The problem: For the records that follow, please set down exactly the lines between the one holding "First-principles data" and the one holding "KInCl3 (R-3) by", inclusive, and only those.
● ● ● ●
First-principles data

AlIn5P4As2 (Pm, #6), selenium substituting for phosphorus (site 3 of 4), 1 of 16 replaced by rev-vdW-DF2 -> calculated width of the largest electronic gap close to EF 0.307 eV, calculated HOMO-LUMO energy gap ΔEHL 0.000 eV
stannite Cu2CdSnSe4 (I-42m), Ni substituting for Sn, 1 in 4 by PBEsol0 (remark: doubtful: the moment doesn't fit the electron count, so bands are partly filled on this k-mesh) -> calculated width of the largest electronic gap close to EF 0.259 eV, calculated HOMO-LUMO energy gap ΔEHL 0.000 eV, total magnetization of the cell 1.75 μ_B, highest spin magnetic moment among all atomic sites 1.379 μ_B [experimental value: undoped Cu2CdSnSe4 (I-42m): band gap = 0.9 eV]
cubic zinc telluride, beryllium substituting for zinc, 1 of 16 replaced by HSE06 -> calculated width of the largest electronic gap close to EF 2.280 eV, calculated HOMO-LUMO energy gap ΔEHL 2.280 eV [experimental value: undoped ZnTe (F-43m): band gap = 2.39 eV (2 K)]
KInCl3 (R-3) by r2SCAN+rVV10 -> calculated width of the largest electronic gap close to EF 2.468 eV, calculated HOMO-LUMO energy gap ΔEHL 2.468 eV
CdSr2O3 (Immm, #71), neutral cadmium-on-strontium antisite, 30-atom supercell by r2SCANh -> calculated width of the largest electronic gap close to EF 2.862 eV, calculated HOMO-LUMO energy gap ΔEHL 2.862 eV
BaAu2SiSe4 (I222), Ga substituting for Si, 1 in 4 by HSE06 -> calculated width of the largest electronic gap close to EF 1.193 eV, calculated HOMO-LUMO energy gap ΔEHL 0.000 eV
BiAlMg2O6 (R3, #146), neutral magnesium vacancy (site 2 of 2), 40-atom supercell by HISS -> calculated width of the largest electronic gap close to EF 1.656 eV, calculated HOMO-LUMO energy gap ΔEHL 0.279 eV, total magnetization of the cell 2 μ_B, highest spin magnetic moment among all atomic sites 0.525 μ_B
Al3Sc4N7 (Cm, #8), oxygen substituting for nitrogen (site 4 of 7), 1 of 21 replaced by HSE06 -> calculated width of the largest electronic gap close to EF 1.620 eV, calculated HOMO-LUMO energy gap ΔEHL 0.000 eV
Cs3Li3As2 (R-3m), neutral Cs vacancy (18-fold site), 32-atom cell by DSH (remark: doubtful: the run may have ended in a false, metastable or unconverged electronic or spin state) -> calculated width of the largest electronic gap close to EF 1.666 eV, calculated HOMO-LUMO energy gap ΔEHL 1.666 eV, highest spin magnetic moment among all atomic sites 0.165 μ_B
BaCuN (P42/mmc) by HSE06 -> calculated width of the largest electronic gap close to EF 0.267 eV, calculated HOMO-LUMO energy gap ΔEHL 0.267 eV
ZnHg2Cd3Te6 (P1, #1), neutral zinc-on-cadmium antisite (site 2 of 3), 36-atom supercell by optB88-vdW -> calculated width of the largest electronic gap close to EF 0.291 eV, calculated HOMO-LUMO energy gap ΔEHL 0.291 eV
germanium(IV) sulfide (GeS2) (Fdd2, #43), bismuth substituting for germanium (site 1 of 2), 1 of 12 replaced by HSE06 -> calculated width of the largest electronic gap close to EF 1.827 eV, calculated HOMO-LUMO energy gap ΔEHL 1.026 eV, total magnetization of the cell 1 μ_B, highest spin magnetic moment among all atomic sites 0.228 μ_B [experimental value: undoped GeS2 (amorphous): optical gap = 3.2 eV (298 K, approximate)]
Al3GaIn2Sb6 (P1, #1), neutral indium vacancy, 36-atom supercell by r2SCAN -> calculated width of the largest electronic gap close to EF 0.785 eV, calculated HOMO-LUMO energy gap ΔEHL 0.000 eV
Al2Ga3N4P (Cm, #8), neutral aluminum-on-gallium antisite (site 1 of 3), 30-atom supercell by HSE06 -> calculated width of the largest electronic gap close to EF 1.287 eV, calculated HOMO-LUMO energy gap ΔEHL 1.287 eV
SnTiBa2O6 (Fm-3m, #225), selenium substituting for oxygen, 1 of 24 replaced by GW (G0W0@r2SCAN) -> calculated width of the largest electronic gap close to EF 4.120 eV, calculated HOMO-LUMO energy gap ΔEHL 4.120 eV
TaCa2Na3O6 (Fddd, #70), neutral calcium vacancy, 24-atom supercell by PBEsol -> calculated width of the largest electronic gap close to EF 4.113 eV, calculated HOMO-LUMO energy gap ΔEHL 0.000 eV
● ● ● ●
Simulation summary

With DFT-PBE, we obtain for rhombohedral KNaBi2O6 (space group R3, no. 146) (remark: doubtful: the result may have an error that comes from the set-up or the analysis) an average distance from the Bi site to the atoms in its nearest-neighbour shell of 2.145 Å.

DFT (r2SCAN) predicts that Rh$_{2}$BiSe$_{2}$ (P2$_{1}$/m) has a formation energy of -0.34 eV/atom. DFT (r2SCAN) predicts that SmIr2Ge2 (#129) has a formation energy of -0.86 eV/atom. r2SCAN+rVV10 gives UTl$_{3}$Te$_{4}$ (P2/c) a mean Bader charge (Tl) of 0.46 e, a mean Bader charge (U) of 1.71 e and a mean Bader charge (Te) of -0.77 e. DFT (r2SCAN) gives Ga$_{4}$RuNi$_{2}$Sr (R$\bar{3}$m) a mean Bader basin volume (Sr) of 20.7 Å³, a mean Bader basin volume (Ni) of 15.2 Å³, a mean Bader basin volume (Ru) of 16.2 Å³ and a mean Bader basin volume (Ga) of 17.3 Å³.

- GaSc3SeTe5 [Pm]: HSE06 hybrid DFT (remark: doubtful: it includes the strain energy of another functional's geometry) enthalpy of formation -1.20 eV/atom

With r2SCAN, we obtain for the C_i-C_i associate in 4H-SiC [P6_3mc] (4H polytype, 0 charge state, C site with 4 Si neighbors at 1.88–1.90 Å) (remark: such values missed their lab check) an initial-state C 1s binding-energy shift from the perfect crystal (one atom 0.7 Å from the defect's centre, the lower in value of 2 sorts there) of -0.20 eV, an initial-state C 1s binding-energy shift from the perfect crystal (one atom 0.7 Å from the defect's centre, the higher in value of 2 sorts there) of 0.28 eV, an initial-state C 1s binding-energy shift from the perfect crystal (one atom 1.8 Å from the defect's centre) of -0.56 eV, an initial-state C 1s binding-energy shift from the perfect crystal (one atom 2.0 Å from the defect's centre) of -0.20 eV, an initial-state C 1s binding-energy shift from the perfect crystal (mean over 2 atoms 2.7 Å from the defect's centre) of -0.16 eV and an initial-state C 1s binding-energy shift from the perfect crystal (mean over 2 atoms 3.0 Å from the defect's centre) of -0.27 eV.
● ● ● ●
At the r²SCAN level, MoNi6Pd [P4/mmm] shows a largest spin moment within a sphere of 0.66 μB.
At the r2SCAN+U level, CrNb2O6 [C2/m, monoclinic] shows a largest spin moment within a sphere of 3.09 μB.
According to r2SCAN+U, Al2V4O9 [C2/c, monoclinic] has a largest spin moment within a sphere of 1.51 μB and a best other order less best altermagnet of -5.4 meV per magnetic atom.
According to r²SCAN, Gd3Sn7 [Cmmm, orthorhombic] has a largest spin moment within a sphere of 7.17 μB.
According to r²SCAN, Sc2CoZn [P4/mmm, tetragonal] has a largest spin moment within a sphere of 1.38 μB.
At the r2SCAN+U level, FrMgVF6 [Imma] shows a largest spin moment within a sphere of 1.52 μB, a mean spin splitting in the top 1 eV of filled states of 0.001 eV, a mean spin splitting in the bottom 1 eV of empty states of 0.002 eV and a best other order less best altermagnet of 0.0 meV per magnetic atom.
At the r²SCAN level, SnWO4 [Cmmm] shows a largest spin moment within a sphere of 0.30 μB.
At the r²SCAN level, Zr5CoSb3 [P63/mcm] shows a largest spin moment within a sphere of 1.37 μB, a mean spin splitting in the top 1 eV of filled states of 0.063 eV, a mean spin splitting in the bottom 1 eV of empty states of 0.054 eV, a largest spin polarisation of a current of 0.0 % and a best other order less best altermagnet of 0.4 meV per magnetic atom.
● ● ● ●
Result for this task:
First-principles data

AlIn5P4As2 (Pm, #6), selenium substituting for phosphorus (site 3 of 4), 1 of 16 replaced by rev-vdW-DF2 -> calculated width of the largest electronic gap close to EF 0.307 eV, calculated HOMO-LUMO energy gap ΔEHL 0.000 eV
stannite Cu2CdSnSe4 (I-42m), Ni substituting for Sn, 1 in 4 by PBEsol0 (remark: doubtful: the moment doesn't fit the electron count, so bands are partly filled on this k-mesh) -> calculated width of the largest electronic gap close to EF 0.259 eV, calculated HOMO-LUMO energy gap ΔEHL 0.000 eV, total magnetization of the cell 1.75 μ_B, highest spin magnetic moment among all atomic sites 1.379 μ_B [experimental value: undoped Cu2CdSnSe4 (I-42m): band gap = 0.9 eV]
cubic zinc telluride, beryllium substituting for zinc, 1 of 16 replaced by HSE06 -> calculated width of the largest electronic gap close to EF 2.280 eV, calculated HOMO-LUMO energy gap ΔEHL 2.280 eV [experimental value: undoped ZnTe (F-43m): band gap = 2.39 eV (2 K)]
KInCl3 (R-3) by r2SCAN+rVV10 -> calculated width of the largest electronic gap close to EF 2.468 eV, calculated HOMO-LUMO energy gap ΔEHL 2.468 eV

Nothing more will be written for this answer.